Glueball Spectrum for QCD from AdS Supergravity Duality
Richard C. Brower, Samir D. Mathur, Chung-I Tan
TL;DR
This work computes the complete glueball spectrum of QCD-like theories in the strong coupling regime via the AdS/CFT correspondence, using an $AdS^7 \times S^4$ black hole to model QCD_4 and an $AdS^5 \times S^5$ black hole for QCD_3. It derives six independent wave equations from fluctuations of the supergravity fields, computes their discrete spectra, and assigns parity and charge conjugation by Born-Infeld couplings, yielding a rich pattern of $J^{PC}$ states.
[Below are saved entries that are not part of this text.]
Estimates, from a fitted model

# ML-estimated elastic constant C11 [gigapascals]; ML-estimated Vickers hardness H_V [GPa]; ML-estimated thermal conductivity [W/(m K)]
TbAl4FeGe2, 180 4.88 14
RuO, 350 10.3 37
Si3Ga4, 120 5.2 4.5
ErIr4Sn12, 170 4.17 9
Sr(BrO3)2 (Pa-3), 55 1.91 1.7
Mo3Ge5.58Te1.42, 200 5.2 5.3
GaNO4, 54 1.90 2.8
Rb3MnI2Br3, 25 0.407 0.63
CaNbV (Im-3m, #229), 110 2.32 16
Li0.95Pd0.05 (Im-3m, #229), 16 0.181 59
Al0.7Mg0.3O, 270 10.9 8
Al0.2In0.8, 56 0.54 67
SrZn0.2Nb0.8O3, 240 8.4 1.8
Cs3NaCd3Cu3F16, 80 2.72 1.3
As3.6Mo3S3.4, 220 6.6 7.1
Hf5SiB2, 300 14.1 16
Be1.6Zn0.4SiO4, 300 12.7 9
In11Be2, 61 0.83 50
SrTiSi3O9, 190 9.7 2.7
Ta0.33Fe0.22Al0.4455Ga0.0045, 300 12.0 6.4
Ge2BRu2, 320 9.1 13
PO, 29 3.39 7.7
Ti3Si2O10, 240 10.5 5.2
Cd2AgMg, 80 1.31 130
Al0.7Fe0.3, 240 6.7 6.7
ErP0.25As0.75, 190 5.6 4.6
Mn2.43Fe0.47Ca0.12Al1.98Si2.6Ge0.4O12 (Ia-3d, #230), 300 13.5 4.0
Zn0.98Cu0.02O, 200 4.79 26
Ho2Te2O7, 140 4.67 1.8
YAg0.8Rh0.2, 110 1.83 32
Be0.08Cd0.92O, 180 4.24 5.0
Y2Nb5Mo2, 190 3.46 20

A fitted model's guesses

C20H24N8O6Te6 (P-1) | ML-r2SCAN + spin-orbit coupling | valence spin splitting 0.00 meV
Cl8In6Pb (Pma2) | ML-r2SCAN + spin-orbit coupling | valence spin splitting 2.74 meV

# Values estimated by a neural network for materials that may not exist (not simulated directly)

* Li3La6MnIn3Se16 (Cc), temperature: 300: ML-r2SCAN mean lattice thermal conductivity with one isotope of each element at 300 K by the Boltzmann equation in r2SCAN 0.73 W/(m K)
* Ti3Ta on an amorphous alumina substrate, interfacial oxygen 7 nm⁻²: ML-r2SCAN (remark: a learned potential made the glass) unrelaxed work of separation 2.34 J/m²
* tetragonal silver indium selenide (110)/cubic calcium sulfide (100) stack: ML-r2SCAN+rVV10 (remark: this method failed a lab check) work of separation 0.46 J/m²
* PbAlCl6 (C2), (130) surface: ML-r2SCAN+rVV10 surface energy 0.15 J/m²
* tin (100)/yttrium disilicate (111): ML-r2SCAN+rVV10 with HSE06 band edges electron barrier 2.57 eV
* SnTlF7 (Cmc21): ML-r2SCAN energy of formation -2.33 eV per atom
* a-B19.6Mg12.7Si5.3Ge3.3O59.2: ML-r2SCAN+rVV10 (remark: a learned potential made the glass) Young's modulus 66 GPa
* TlNpO4 (P2/m), (001) surface: ML-r2SCAN surface energy 0.17 J/m²
* Fe3Si (Pm-3n), Fe–Si antisite pair, charge: 0: ML-r2SCAN energy to exchange two nearby atoms 1.43 eV
* Ga3RbTe8S12 (P1): ML-GW (G0W0@HSE06) predicted band gap 1.87 eV
* amorphous Al62Cu38 oxynitride with 46% N: ML-r2SCAN+rVV10 (remark: a learned potential made the glass) formation energy -1.78 eV/atom
* SrTi0.75Sn0.25O3/sodium antimonate, coherently strained to (001)-oriented LaScO3: an ML model of a dielectric-dependent hybrid with spin–orbit coupling (remark: this method failed a lab check) electron barrier from the first layer into the second -1.53 eV
* TaCoBaO5 (C2/c), T/K = 300: ML-r2SCAN+U isotopically pure lattice thermal conductivity 3.5 W/(m K)
* amorphous germanium-tellurium-selenium (14 at.% Ge, 9 at.% Te and 77 at.% Se): an ML model of a learned potential density 4.21 g/cm³
* V2O5 (Cmmm), (110) surface plane: ML-r2SCAN ionization potential 8.10 eV
* Y2Tl4GeS10 (C2/m), (40-1) surface: ML-r2SCAN ionization potential 5.37 eV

Despite the limitations of leading-order strong coupling, the resulting mass and spin structure show qualitative agreement with lattice QCD data, offering support for the Maldacena duality and insights into strong-coupling artifacts and operator mappings. The work also discusses the Pomeron intercept in the strong coupling regime and outlines how KK and other spurious modes decouple, guiding future refinements toward a more precise gauge/gravity dual for QCD.
Abstract
We present the analysis of the complete glueball spectrum for the $AdS^7$ black hole supergravity dual of $QCD_4$ in strong coupling limit: $g^2 N \to \infty$. The bosonic fields in the supergravity multiplet lead to 6 independent wave equations contributing to glueball states with $J^{PC} = 2^{++},1^{+-}, 1^{--}$, $0^{++}$ and $0^{-+}$. We study the spectral splitting and degeneracy patterns for both $QCD_4$ and $QCD_3$. Despite the expected limitations of a leading order strong coupling approximation, the pattern of spins, parities and mass inequalities bear a striking resemblance to the known $QCD_4$ glueball spectrum as determined by lattice simulations at weak coupling.